The dusty road between Atsugi and Yokohama, Downs said, was guarded by Japanese marines and sailors. Every hundred yards or so guards stood, backs to the road facing the fields and villages. It was explained that to the Japanese, the back facing sentinels were a mark of great respect as a common Japanese soldier does not stare at his betters.

The officers along the road saluted smartly as the Americans passed and their salutes were returned as smartly.

The people of Yokohama and the villages through which the party passed showed no emotion at all. They peeped from windows and stared with blank emotionless faces.

"As we drove into Yokohama," Downs said, "we saw at close hand the terrible effect of the bombing of this major seaport.

"The greater port of this city of more than a million has been reduced to a shanty town. Most of the people are living in makeshift shacks built of rusted, corrugated iron. Others had overturned great vats, boarding up the open ends, and are living in them.

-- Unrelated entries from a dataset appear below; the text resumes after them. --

O 8.29 2.736 17.79
O 1.364 7.808 18.223
O 5.349 10.097 18.221
N 5.643 1.329 18.444
O 6.026 3.942 18.351
N 9.742 7.611 18.411
O 6.239 6.974 18.513
O 9.464 10.215 18.464
O 10.223 1.091 18.564
Si 6.888 2.59 18.619
O 1.965 3.696 18.55
Si 9.655 5.987 18.945
Si 1.833 -0.061 19.348
Si 9.37 8.917 19.418
O 11.084 5.414 19.457
N 3.545 -0.114 19.629
O 3.406 8.65 19.574
Si 4.413 9.928 19.562
Si 1.797 8.356 19.671
Si 4.527 1.309 19.8
Si 7.096 7.069 19.886
N 1.033 1.474 19.958
Si 1.902 3.03 20.031
N 7.781 8.662 20.018
N 1.167 9.973 20.012
Si 10.858 1.3 20.061
O 7.384 2.335 20.132
N 8.437 5.923 20.129
N 3.469 2.522 20.577
O 1.335 7.088 20.677
O 7.551 -0.29 20.805
Si 0.414 5.691 20.794
O 10.361 9.002 20.756
O 5.4 9.704 20.826
O 10.135 2.483 20.917
O 10.621 -0.023 20.963
O 1.295 4.293 20.967
H 6.117 6.852 20.953
Si 7.006 9.757 21.061
Si 7.034 1.191 21.248
Si -0.097 10.157 21.158
N 5.352 1.151 21.36
Si 8.978 5.656 21.724
N 10.714 5.919 22.01
H 2.868 0.543 22.109
Si 3.864 1.618 22.073
O 8.623 4.17 22.249
Si 9.238 2.678 22.273
O 7.984 1.657 22.477
O 8.084 6.69 22.609
O 7.321 9.299 22.605
O 0.617 10.266 22.633
Si 7.235 7.86 23.328
O 5.646 7.463 23.406
O 10.159 2.487 23.588
H 1.658 5.852 23.587
O 3.956 2.04 23.658
Si 10.902 6.308 23.665
O 10.664 7.896 23.981
Si 1.061 10.838 24.097
H 6.982 4.468 24.303
N 0.898 5.748 24.252
O 2.564 -0.117 24.386
O 3.235 8.155 24.369
O 0.069 0.496 24.476
O 9.685 5.612 24.503
Si 4.72 7.581 24.718
Si 3.613 1.02 24.906
Si 10.588 1.651 24.882
N 7.838 7.813 24.942
N 0.883 9.473 25.133
N 7.054 5.011 25.155
Si 8.353 6.133 25.294
Si 10.877 8.801 25.316
O 4.524 6.077 25.388
O 4.964 0.35 25.494
O 9.803 9.978 25.521
Si 2.238 8.585 25.594
O 9.347 1.004 25.697
O -0.189 2.702 25.862
Si 1.322 5.761 25.892
N 5.405 8.683 25.853
O 3.009 1.935 26.12
Si 7.091 8.908 26.075
N 7.308 10.649 26.108
Si 5.683 5.212 26.167
Si 8.944 -0.444 26.316
O 2.003 7.126 26.348
O 2.063 4.248 26.486
O 10.885 7.869 26.645
Si 5.981 0.045 26.743
O 2.992 9.509 26.666
N 5.011 3.763 26.847
N -0.033 5.32 26.833
N 8.808 6.142 26.933
Si 3.377 3.22 27.04
Si 0.362 3.692 26.953
Si 4.482 9.198 27.195
O 6.506 1.464 27.395
O 6.233 6.107 27.412
Si 10.396 6.492 27.355
O 7.488 8.408 27.591
O 9.229 -0.446 27.913
N 5.135 10.62 27.933
Si 7.594 6.808 27.96
Si 6.055 2.913 28.054
O 4.359 7.967 28.224
O 0.396 3.013 28.39
H 1.106 7.374 28.542
N 3.038 2.911 28.712
O 7.312 3.765 28.701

"Some are living in caves, and still others have put lengths of sewer pipe together and sleep in them on straw. They do their cooking over open fires."

A few modern buildings which still are intact are being cleaned up by the Japanese to be turned over to Allied administrators and military commanders.

Frederick B. Opper, ABC correspondent, who likewise made the trip from Atsugi to Yokohama, reported similar conditions, saying, "the heart of Japan's greatest seaport city is smashed and desolate beyond recognition . . . It was burned to rubbish. In fact, a B-29 crew member who had participated in the raids on Yokohama whistled in disbelief as he saw what he and other airmen had done. Yokohama was an incendiary target and acres of the heart of the city are no more."

Opper reported the Japanese he saw seemed more bewildered and curious than angry. Japanese women seemed universally to have adopted baggy trousers in place of kimonos while all men were in some uniform or other.

"I was unable to talk to many Japs," Opper said, "although the few I engaged in conversation told me they were sick of the war, frightened out of their wits by the might of American air power."